Harvey Weinstein, David Zinczenko and Peggy Siegal Throws Another Party

‘Tis the season for power lunches disguised as holiday celebrations, and this afternoon at Michael’s it was SRO as the moguls (Harvey Weinstein, Tommy Mottola), a perennial party giver (Peggy Siegal and her indefatigable minions) and boldface names (Star Jones, Muffie Potter Aston) poured into the dining room for one head-spinning scene. While Bonnie Fuller and company shoe-horned 14 people comfortably into Table One, Peggy presided over a lunch for 34 in the Garden Room honoring “The Untouchables.” (Although I didn’t see them, I did spot — I think — Malcolm Gladwell and Stu Zakim in the crowd). The rest of the dining room was full of table hoppers and gladhanders — Harvey Weinstein works a room like nobody’s business — and I noticed there was plenty of glasses of red and white wine all around. Cheers!

I was joined today by Anne Fulenwider who has plenty to celebrate these days having  “come home” to Marie Claire in September. She was tapped for the top job after Joanna Coles departed for Cosmo when Kate White left to write her best sellers full-time. I know, you need a score card for all this, but do try to keep up. Anne’s extraordinary rise to the top of the masthead is a master class on how to succeed in publishing by being very smart, working hard and staying grounded amid all the glitz and glamour (yes, to civilians and the uninitiated this is a glamorous business). The Harvard graduate came to New York in the mid-nineties and landed her first job in magazines working for David Lauren at Swing. An internship at The Paris Review turned into a gig as research assistant to George Plimpton when he was working on his book on Truman Capote. Anne got quite an education diving into boxes of fascinating transcripts, fact checking scores of Plimpton’s interviews and, occasionally “chopping carrots” at his home and pitching in whenever needed. All in a day’s work.

Diane Clehane and Anne Fulenwider

When the book was done, she went on to become senior editor, moved to Vanity Fair where she was editor of the magazine’s popular “Fanfare” section, and wound up editing the work of Leslie Bennetts, Buzz Bissinger and Dominick Dunne. Except for a brief sojourn to San Francisco, she spent a decade at the magazine where, she said, she “grew up” and was “inspired” by Vanity Fair’s great reporting and writing and learned that “maintaining quality” and upholding the highest journalistic standards (“There were armies of fact checkers and researchers!”) were critical to the vitality and relevance of a successful magazine.

In 2009, Joanna Coles recruited her as Marie Claire‘s executive editor, and Anne found herself energized by the magazine’s message of female empowerment for its 20 and 30 something readers.
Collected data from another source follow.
DFT results

| Formula | Symmetry | Functional | Closest Ti–O contact distance [Å] | Closest Mn–O contact distance [Å] |
|---|---|---|---|---|
| MnO5Ti2 | Cmcm | r2SCAN+U | 1.81 | 2.04 |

At the r2SCAN+rVV10 level, the etch step (*Si)Si(OH)3 + H2O(g) → *SiH + Si(OH)4(g) (H2O breaking the last Si-Si back bond) on Si(111) with a full layer of H, one on each top Si atom (simulation cell with a 1.15 nm² cross-section parallel to the surface) (remark: not checked against measurements; the reference surface relaxed to a lower form) shows an adsorption energy of the reactant in the initial state, negative when bound of -0.50 eV, an energy of reaction between the separated reactants and the separated products of -0.87 eV, a reaction energy from the separated reactants to the adsorbed products, before desorption of -1.12 eV and a reaction energy of the product desorption step of 0.25 eV.
According to RPBE//r2SCAN+rVV10, the etch step (*O)2SiF2 + CH2F2(g) → (*O)SiF3 + *OCH2F (CH2F2 breaking the Si-O back bond) on SiO₂(0001) (α-quartz, 9.7 geminal SiOH/nm²) (computational cell spanning 1.44 nm² in the surface plane) (remark: not checked against measurements) has an energy of adsorption before reaction (negative = favourable) of -0.01 eV, an E_rxn (product minus isolated reactants) of 2.68 eV and a reaction energy from separated reactants to product at the most favorable site found of 1.58 eV.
Computed values

| Compound | Symmetry | System | Method | Remark | Formation enthalpy [eV] |
|---|---|---|---|---|---|
| Sr2Rh4PdSb3 | P-4m2 | neutral Sb vacancy (4-fold site), 30-atom cell, from the pure elements | HSE06 | doubtful: it includes the strain energy of another functional's geometry | 2.92 |
| ordered Hf0.5Ti1.5C | P63/mmc | neutral N interstitial defect (N(i)), 48-atom supercell, referenced to the pure elements | r2SCAN+SOC | doubtful: it includes the strain energy of another functional's geometry | -3.97 |
| Ga6TeSe5 | P3m1 | neutral Se vacancy (site 3 of 5), 36-atom cell, from the pure elements | MACE-MPA-0+D3(BJ) (machine-learned potential) | - | 2.87 |
| MnRa2F6 | P-3m1 | neutral Ra monovacancy (VRa), 27-atom supercell, referenced to the pure elements | GGA-PBEsol | doubtful: the cell's symmetry or starting geometry may have kept it from a lower structure | 5.35 |
| Zr2FeNi9 | P4/mmm | neutral Fe vacancy, 48-atom cell, from the pure elements | PET-OMat-S (machine-learned potential) | - | 1.49 |
| In3Mg2 | R-3m | neutral In on the Mg site (InMg), 35-site supercell, μ_In at the In-rich limit | r²SCAN | - | 0.07 |
| ZrSnO3 | R-3 | neutral Zr interstitial (Zr(i)), 40-atom supercell, referenced to the pure elements | r2SCAN+rVV10 | - | -1.53 |
| Ni3La4Sb8 | Fmm2 | neutral Sb monovacancy (VSb) (site 2 of 3), 30-atom supercell, referenced to the pure elements | HSE06 | doubtful: it includes the strain energy of another functional's geometry | 1.27 |
| Al4GaBa2Si3 | P-4m2 | neutral Al monovacancy (VAl) (site 3 of 3), 40-atom supercell, referenced to the pure elements | MACE-MPA-0 (machine-learned potential) | - | 0.60 |
| Sr2RuPt3Ge4 | P-4m2 | neutral Pt interstitial, 30-atom cell, from the pure elements | MACE-MPA-0 (machine-learned potential) | doubtful | 1.32 |
| Mg3Y3IrPt2 | P31m | neutral Pt vacancy, 27-atom cell, from the pure elements | optB88-vdW | doubtful: it includes the strain energy of another functional's geometry | 3.34 |
| NiMg11Sr | C2/m | neutral Mg monovacancy (VMg) (next to 12 Mg, 1 Ni and 1 Sr), 52-atom supercell, referenced to the pure elements | HSE06 | doubtful: it includes the strain energy of another functional's geometry | 0.86 |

She was lured away in October 2011 to be editor-in-chief of Bride‘s for a year before returning to Marie Claire this past fall. The move couldn’t come at a better time. The magazine had been named Magazine of the Year by Ad Ageand Anne barely had the boxes unpacked before she took off for San Francisco with publisher Nancy Berger Cardone (who was named Publisher of the Year) to celebrate.  Shortly before Thanksgiving, Anne and Nancy then went to Italy where Hearst’s Italian reps toasted Anne’s arrival. Next up: a trip to L.A. next week to meet the all-important celebrity publicists and spend some time with Marie Claire‘s new entertainment director Tracy Shaffer, a former PMK publicist who most recently toiled at Cosmo and is based on the West Coast.

Anne told me her return to Marie Claire has been a joyous one as many of the staffers were there during her executive editor days (she hired several of them and has promoted many since returning). On her first day as editor, she greeted the staff by saying, “So, what did I miss?” She recently promoted Lea Goldman to features director and upped Nina Garcia to creative director. Anne says the successful magazine’s involvement in Project Runway will continue — she will appear in the Marie Claire episode next season.